I’ve long admired Ellis Peters’ Brother Cadfael series. Many years ago I read a few of her modern day mysteries and I recall reading the first and perhaps 5th inspector Felse mysteries. Recently I began rereading the series. This review contains thoughts pertaining to the entire series.

The first book takes place in rural England in 1952 while Felse is still a sergeant. It deals with issues we are still facing today, and if only for the realization of how deep the human struggle runs, is still socially relevant. The aftermath of war, what to do with returning soldiers, how to integrate them into society when the only thing they know is what we’ve taught them - how to be a cog in the machinery of war. It deals with what is today recognized as PTSD although then, as now, it was a stigma to admit the effects of wartime actions on the soul. It deals with what to do with the losers of a war, how to accept and forgive individuals. What to do with the victims and the refugees of war. How to handle our own prejudices and hatreds in the face of such horrendous trauma.

The period after the war in Europe and in Britain was not like that of the United States in the bright boom and bustle of the American economy. Rationing was still in effect through the end of the 40s. Bombed out homes and buildings were yet to be rebuilt. Orphaned evacuees were just coming of age. People were asked to accept German and Italian POWs into the workforce and their homes. Much of England was transitioning from the bucolic rural lifestyle now idealized by film and television programs like Downton Abbey and Hercule Poirot. The reality of daily life at that time, in the aftermath of such a horrific war and in the midst of such vast change is something of which Americans know very little. I feel as though Peters is sorrowful as she records and documents these changes in English life.
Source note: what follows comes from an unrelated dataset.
0.8276, 0.7718], ["O", 0.3924, 0.1817, 0.7418], ["O", 0.4547, 0.3661, 0.8592], ["O", 0.7903, 0.1437, 0.6498], ["O", 0.3288, 0.7011, 0.6466], ["Ti", 0.1746, 0.1693, 0.9337], ["O", 0.9923, 0.5279, 0.7988], ["Ti", 0.2012, 0.0226, 0.6688], ["Ti", 0.3498, 0.8451, 0.6675], ["O", 0.8256, 0.3155, 0.9175], ["O", 0.6383, 0.8132, 0.9623], ["O", 0.3938, 0.9507, 0.7453], ["O", 0.5671, 0.9679, 0.8194], ["O", 0.5104, 0.4942, 0.9604], ["O", 0.6934, 0.3367, 0.647], ["O", 0.669, 0.1858, 0.7923], ["Ti", 0.4373, 0.2131, 0.8783], ["O", 0.2809, 0.0489, 0.8687], ["O", 0.221, 0.1794, 0.6959], ["O", 0.0737, 0.4733, 0.7046], ["O", 0.5089, 0.8862, 0.6951], ["O", 0.1286, 0.9896, 0.9166], ["Ti", 0.9856, 0.3019, 0.9362], ["O", 0.5158, 0.9793, 0.647], ["O", 0.8694, 0.2239, 0.7003], ["O", 0.5404, 0.0124, 0.9609], ["O", 0.2876, 0.8303, 0.9094], ["O", 0.2688, 0.2517, 0.7746], ["O", 0.832, 0.6716, 0.96], ["Mg", 0.8282, 0.4984, 0.9337], ["Ti", 0.6686, 0.5046, 0.7277], ["Ti", 0.9948, 0.6704, 0.7772], ["O", 0.0117, 0.5045, 0.957], ["Ti", 0.2732, 0.5588, 0.714], ["O", 0.5304, 0.5021, 0.7551], ["Ti", 0.2021, 0.1434, 0.736], ["Ti", 0.2307, 0.8643, 0.7279], ["O", 0.0218, 0.7078, 0.9138], ["Ti", 0.6864, 0.0206, 0.788], ["Ti", 0.8723, 0.7865, 0.6777]]}, "definitions": "The barrier for holes is the channel's valence edge less the insulator's, and that for electrons is the insulator's conduction edge less the channel's. By our own rule, the glass's valence edge passes over one filled level for every 20 anions, which in oxides usually puts it 0.2 to 0.7 eV under the highest, and with nitrogen can put it further. Its conduction edge passes over up to as many empty levels that are spread over fewer than ten atoms.", "run_times": ["r²SCAN and HSE06 on the channel's crystal (4 atoms): 11 s on 16 vCPUs (Intel Xeon).", "melt, quench and vibrations of the glass with PET-MAD, 6 runs (107 atoms): 1,479 to 1,655 s each on 4 vCPUs (Intel Xeon).", "r²SCAN relaxation of the glass in the DFT code, 6 runs (107 atoms): 259 to 1,138 s each on 16 vCPUs (Intel Xeon).", "levels of the glass in the DFT code, once with HSE06 and twice with dielectric-dependent PBE0, 6 runs (107 atoms): 349 to 669 s each on 16 vCPUs (AMD EPYC, Intel Xeon).", "melt and quench of the insulator on the channel with PET-MAD, 10 runs (290 atoms): 891 to 1,621 s each on 16 vCPUs (AMD EPYC, Intel Xeon).", "r²SCAN relaxation of the stack in the DFT code, 10 runs (380 atoms): 381 to 941 s each on 16 vCPUs (AMD EPYC, Intel Xeon)."]}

This is a very cerebral series in many ways. There is lot of inner dialogue, introspection, and exploration of the thoughts of characters against a wider societal scope. But it is imminently readable. Some of my favorite passages concern George's reflections on the growth and maturation of Dominic against the prospect of his own aging.

The main characters are Police Sergeant George Felse, his wife Bunty, and his precocious son Dominic, who is 13 years old at the start of the first book. There are no red herrings in this, or indeed any, of the stories. Everything matters.